To do :: According to the mailing list message on hash aggregate spilling, what size had aggstate->hash_metacxt reached?

Hash aggregate collisions cause excessive spilling

From: Ants Aasma <ants(dot)aasma(at)cybertec(dot)at>
To: PostgreSQL Hackers <pgsql-hackers(at)lists(dot)postgresql(dot)org>
Subject: Hash aggregate collisions cause excessive spilling
Date: 2026-02-19 14:49:44
Message-ID: CANwKhkPOZupu3PYQVdkMmYjquYVqG2v8XmCAuuVM9Eu13-Zw3g@mail.gmail.com
Views: Whole Thread | Raw Message | Download mbox | Resend email
Thread:
Lists: pgsql-hackers

Investigating a customer complaint I ran into an issue with the hash
aggregate code. The problem was that a query that usually completes in
less than a minute sometimes gets stuck indefinitely (hours+). I
tracked it down to a hash aggregate node returning one tuple from a
batch and spilling the rest.

The reason for the behavior is that aggstate->hash_metacxt was 100M,
which is larger than work_mem*hash_mem_multiplier of 64M. This makes
hash_agg_check_limits() always spill after the first tuple. I think
that ends up having a n² overhead, with n being almost 4M here.

Extracted material ::
DFT results

formula & symmetry & case & functional & remark & result & experiment \\
\hline
NbW$_{3}$Se$_{5}$Te$_{3}$ & P3m1 & - & BEEF-vdW & - & mean density of states in a window of roughly ±0.4 eV centred on E$_{F}$ 0.260 states/eV per atom & - \\
CaHe$_{2}$ZrF$_{6}$ & Fm$\bar{3}$m & neutral zirconium-site vacancy (V$_\text{Zr}$), 40-atom cell & r2SCAN & doubtful: the cell's symmetry or starting geometry may have kept it from a lower structure & calculated widest gap in the density of states around E$_{F}$ 6.295 eV; calculated energy gap between occupied and unoccupied states 0.000 eV & - \\
La$_{2}$FeZnO$_{6}$ & R$\bar{3}$ & neutral iron on the lanthanum site (Fe$_\text{La}$), 40-atom cell, from the pure elements & r2SCAN & doubtful: the cells may differ in a second way, such as a distortion that only some of them made, so their differences needn't come from the stated change & formation energy 7.25 eV & - \\
Cs$_{2}$GeF$_{2}$BrCl$_{3}$ & Fmm2 & - & PBEsol & - & mean atomic volume 28.4 Å3/atom & - \\
Zr$_{3}$Co$_{4}$Ge$_{2}$Si$_{2}$ & Immm & - & optB88-vdW & - & mean density of states in a window of roughly ±0.4 eV centred on E$_{F}$ 0.698 states/eV per atom & - \\
ordered Sn$_{0.6}$Si$_{0.3}$Ge$_{0.1}$ & Imm2 & - & r2SCAN & - & mass density 4.988 g/cm3; average nearest-neighbor distance 2.605 angstrom; lattice constant a 4.302 angstrom; cell parameter along the b axis 4.347 angstrom; lattice constant c 30.94 angstrom; Si–neighbour distance averaged over the 4 closest atoms 2.556 angstrom & - \\
VPd$_{9}$Sn$_{2}$ & P4/mmm & indium dopant on a tin site (In$_\text{Sn}$), 1 in 4 & MS-PBEl & doubtful: it includes the strain energy of another functional's geometry & substitutional energy 0.23 eV & - \\
AgCu$_{6}$In & P$\bar{6}$m2 & neutral oxygen interstitial (O$_\text{i}$), 24-atom cell & PBEsol & - & mean density of states in a window of roughly ±0.4 eV centred on E$_{F}$ 0.276 states/eV per atom & - \\
Ba2MgAg3Sn4 & P-4m2 & - & r2SCAN & - & lattice constant a 4.772 angstrom; lattice constant c 12.02 angstrom & - \\
Fe2Ir2O7 & Fd-3m & - & LDA & not the ground state & mean density of states in a window of roughly ±0.4 eV centred on E$_{F}$ 0.881 states/eV per atom; spin polarization near the Fermi level -22.27 %; highest spin magnetic moment among all atomic sites 3.683 μB & - \\
Hf3TiC3N & Amm2 & - & r2SCAN & - & mean atomic volume 11.7 Å3/atom & - \\
Tl$_{3}$In$_{2}$I$_{5}$ & C2/m & - & PBEsol & - & mean atomic volume 40.2 Å3/atom & - \\
PtAuGa$_{2}$ & P$\bar{3}$m1 & - & HSE06 & - & mean density of states in a window of roughly ±0.4 eV centred on E$_{F}$ 0.314 states/eV per atom; shear modulus (VRH average) 17.74 GPa; E$_{VRH}$ 50.64 GPa; second-order elastic constant C$_{11}$ 118.2 GPa; second-order elastic constant C$_{12}$ 116.5 GPa; second-order elastic constant C$_{13}$ 78.21 GPa & - \\
MgInBi & F-43m & - & HSE06 & - & calculated energy gap between occupied and unoccupied states 0.055 eV & - \\
Cs2OsO2F4 & C2/m & - & vdW-DF-cx & doubtful & conduction-band effective mass 4.26 m_e & - \\
CaAg2GeF8 & Cmmm & (010) surface, 3.8 Å film & HSE06 & - & ionization potential (IP) 7.80 eV & - \\
Hf3Ti2C2N3 & Imm2 & - & r²SCAN+SOC & - & mean density of states in a window of roughly ±0.2 eV centred on E$_{F}$ 0.295 states/eV per atom & - \\
Co4Ga3Sn & R-3m & Al substituting for Sn, 1 in 4 & r2SCAN & doubtful & mean density of states in a window of roughly ±0.4 eV centred on E$_{F}$ 0.375 states/eV per atom; spin polarization near the Fermi level 11.44 %; net spin magnetic moment per cell 8.458 μB; highest spin magnetic moment among all atomic sites 0.969 μB & - \\
Hf$_{6}$N$_{5}$ & C2/m & neutral hydrogen interstitial (H$_\text{i}$), 33-atom cell & optB86b-vdW & - & mean density of states in a window of roughly ±0.4 eV centred on E$_{F}$ 0.341 states/eV per atom & - \\
In3AlSb4 & R3m & - & HSE06 & - & calculated widest gap in the density of states around E$_{F}$ 0.727 eV; calculated energy gap between occupied and unoccupied states 0.727 eV & - \\
MgGaAs & C2 & - & LDA & - & mean density of states in a window of roughly ±0.2 eV centred on E$_{F}$ 0.028 states/eV per atom & - \\
AuCu$_{5}$ & P$\bar{6}$2m & - & HSEsol & - & mean density of states in a window of roughly ±0.4 eV centred on E$_{F}$ 0.245 states/eV per atom & - \\
Ta$_{2}$Se & P4/nmm & - & rev-vdW-DF2 & - & mean atomic volume 18.9 Å3/atom & volume = 18.67 Å³/atom (diffraction) \\
Ni$_{2}$AgIn$_{2}$ & - & slab cut parallel to the (0001) plane, about 10 Å thick (on the ordered crystal's own axes), with Pd for the outermost In & LDA & - & mean density of states in a window of roughly ±0.2 eV centred on E$_{F}$ 0.574 states/eV per atom & - \\
La$_{2}$ScGe$_{2}$ & - & slab cut parallel to the (100) plane, about 8 Å thick (on the ordered crystal's own axes), with Lu for the outermost La & MS0 & - & mean density of states in a window of roughly ±0.2 eV centred on E$_{F}$ 0.832 states/eV per atom & - \\
Pd$_{2}$AgSn & Fm$\bar{3}$m & nickel dopant on a palladium site (Ni$_\text{Pd}$), 25% Ni & HSE06 & - & mean density of states in a window of roughly ±0.4 eV centred on E$_{F}$ 0.339 states/eV per atom & - \\
Fe$_{10}$Si & C2/m & - & r2SCAN & - & mean density of states in a window of roughly ±0.4 eV centred on E$_{F}$ 0.560 states/eV per atom; spin polarization near the Fermi level -35.85 %; highest spin magnetic moment among all atomic sites 2.715 μB & - \\
NbNi$_{2}$Al(110) slab & P4/mmm & 9.8 Å film & optB88-vdW & doubtful: it includes the strain energy of another functional's geometry & surface energy σ 2.15 J m-2 & - \\
ZrAuCu(100) slab & I4mm & 8.5 Å film & PBEsol & - & surface energy σ 2.04 J m-2 & - \\
Mn$_{2}$Rh$_{3}$Sb & P$\bar{3}$m1 & copper dopant on a manganese site (Cu$_\text{Mn}$), 1 in 12 & LDA & - & mean density of states in a window of roughly ±0.4 eV centred on E$_{F}$ 0.677 states/eV per atom; spin polarization near the Fermi level -13.77 %; net spin magnetic moment per cell 49.75 μB; highest spin magnetic moment among all atomic sites 3.626 μB & - \\
beta-diniobium carbide & - & lanthanum dopant on a niobium site (La$_\text{Nb}$), 16.7% La & HISS & - & mean density of states in a window of roughly ±0.4 eV centred on E$_{F}$ 0.399 states/eV per atom & - \\
Ta$_{6}$CuPd$_{3}$ & Amm2 & - & PET-MAD-S 1.6 (machine-learned potential) & - & E$_{form}$ -0.21 eV/atom & - \\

Reply :: 100M